◆ TASK PROMPT
In the data below, find every line with the word "surface" and copy it out.

(Records from a data source)

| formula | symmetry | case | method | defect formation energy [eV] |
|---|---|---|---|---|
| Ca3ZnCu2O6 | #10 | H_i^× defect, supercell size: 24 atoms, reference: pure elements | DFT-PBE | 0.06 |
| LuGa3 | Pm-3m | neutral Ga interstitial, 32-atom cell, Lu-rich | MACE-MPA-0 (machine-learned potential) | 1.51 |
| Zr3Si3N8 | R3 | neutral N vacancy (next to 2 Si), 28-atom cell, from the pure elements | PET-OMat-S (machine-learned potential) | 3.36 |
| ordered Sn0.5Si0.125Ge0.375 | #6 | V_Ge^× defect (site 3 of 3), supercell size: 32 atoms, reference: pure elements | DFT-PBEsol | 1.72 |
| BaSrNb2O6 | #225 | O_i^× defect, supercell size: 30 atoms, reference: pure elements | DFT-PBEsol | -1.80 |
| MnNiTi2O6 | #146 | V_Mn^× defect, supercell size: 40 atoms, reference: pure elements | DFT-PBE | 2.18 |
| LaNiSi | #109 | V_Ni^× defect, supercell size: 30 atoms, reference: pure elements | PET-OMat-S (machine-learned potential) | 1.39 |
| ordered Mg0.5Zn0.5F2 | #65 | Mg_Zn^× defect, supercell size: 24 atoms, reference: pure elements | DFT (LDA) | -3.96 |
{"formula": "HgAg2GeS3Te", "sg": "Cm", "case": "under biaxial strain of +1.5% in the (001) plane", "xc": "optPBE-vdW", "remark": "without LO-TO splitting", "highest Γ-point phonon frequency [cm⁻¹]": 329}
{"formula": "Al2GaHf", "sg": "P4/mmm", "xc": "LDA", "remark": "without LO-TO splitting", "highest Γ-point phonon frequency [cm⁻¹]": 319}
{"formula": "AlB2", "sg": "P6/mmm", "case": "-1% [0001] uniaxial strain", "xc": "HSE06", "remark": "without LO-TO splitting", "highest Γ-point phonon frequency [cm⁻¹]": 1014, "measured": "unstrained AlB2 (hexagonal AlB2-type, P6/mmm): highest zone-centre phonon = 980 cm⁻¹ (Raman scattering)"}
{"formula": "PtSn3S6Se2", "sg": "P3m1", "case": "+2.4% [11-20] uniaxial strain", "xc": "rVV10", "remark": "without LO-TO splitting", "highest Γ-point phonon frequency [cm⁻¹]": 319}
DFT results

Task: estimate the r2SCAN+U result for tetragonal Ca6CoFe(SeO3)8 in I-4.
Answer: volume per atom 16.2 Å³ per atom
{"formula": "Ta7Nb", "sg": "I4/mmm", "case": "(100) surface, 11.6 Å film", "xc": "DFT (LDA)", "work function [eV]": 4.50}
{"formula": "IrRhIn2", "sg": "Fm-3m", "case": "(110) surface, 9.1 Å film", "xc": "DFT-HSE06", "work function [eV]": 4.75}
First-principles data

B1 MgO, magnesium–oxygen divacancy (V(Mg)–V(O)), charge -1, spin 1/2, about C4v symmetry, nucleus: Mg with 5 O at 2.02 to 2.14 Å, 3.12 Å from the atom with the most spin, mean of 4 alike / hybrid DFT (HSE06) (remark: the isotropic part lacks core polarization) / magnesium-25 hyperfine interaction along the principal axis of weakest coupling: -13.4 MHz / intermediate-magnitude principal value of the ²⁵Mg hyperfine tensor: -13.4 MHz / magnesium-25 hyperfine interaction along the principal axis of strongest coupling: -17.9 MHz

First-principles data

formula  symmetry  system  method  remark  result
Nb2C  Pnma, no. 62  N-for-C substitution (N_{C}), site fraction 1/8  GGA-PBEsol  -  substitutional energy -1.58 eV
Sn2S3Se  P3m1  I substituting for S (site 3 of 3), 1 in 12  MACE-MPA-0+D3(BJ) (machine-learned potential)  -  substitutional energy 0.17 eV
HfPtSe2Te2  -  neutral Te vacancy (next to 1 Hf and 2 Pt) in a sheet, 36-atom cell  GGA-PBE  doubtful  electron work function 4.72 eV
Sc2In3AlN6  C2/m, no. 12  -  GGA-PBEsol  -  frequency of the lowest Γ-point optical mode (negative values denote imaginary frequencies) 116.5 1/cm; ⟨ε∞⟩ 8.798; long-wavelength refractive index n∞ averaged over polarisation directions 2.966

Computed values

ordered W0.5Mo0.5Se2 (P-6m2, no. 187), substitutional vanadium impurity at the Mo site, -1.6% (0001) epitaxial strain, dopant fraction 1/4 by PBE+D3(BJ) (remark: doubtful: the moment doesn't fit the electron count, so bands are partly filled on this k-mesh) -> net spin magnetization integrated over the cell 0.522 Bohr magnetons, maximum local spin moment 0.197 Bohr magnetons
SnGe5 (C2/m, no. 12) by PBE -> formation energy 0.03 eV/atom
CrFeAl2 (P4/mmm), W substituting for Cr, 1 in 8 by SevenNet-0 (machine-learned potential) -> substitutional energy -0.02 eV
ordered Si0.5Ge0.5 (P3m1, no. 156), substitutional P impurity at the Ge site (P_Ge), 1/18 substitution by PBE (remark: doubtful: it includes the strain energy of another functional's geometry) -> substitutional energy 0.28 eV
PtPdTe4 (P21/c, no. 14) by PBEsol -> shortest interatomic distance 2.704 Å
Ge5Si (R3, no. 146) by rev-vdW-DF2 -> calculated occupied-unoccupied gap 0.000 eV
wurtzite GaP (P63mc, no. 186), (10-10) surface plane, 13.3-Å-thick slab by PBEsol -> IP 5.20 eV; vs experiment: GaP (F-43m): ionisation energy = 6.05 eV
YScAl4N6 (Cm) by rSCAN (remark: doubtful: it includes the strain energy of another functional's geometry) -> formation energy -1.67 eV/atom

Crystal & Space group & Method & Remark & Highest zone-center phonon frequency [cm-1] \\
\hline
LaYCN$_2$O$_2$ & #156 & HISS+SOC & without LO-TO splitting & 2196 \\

◆ RESPONSE
{"formula": "Ta7Nb", "sg": "I4/mmm", "case": "(100) surface, 11.6 Å film", "xc": "DFT (LDA)", "work function [eV]": 4.50}
{"formula": "IrRhIn2", "sg": "Fm-3m", "case": "(110) surface, 9.1 Å film", "xc": "DFT-HSE06", "work function [eV]": 4.75}
wurtzite GaP (P63mc, no. 186), (10-10) surface plane, 13.3-Å-thick slab by PBEsol -> IP 5.20 eV; vs experiment: GaP (F-43m): ionisation energy = 6.05 eV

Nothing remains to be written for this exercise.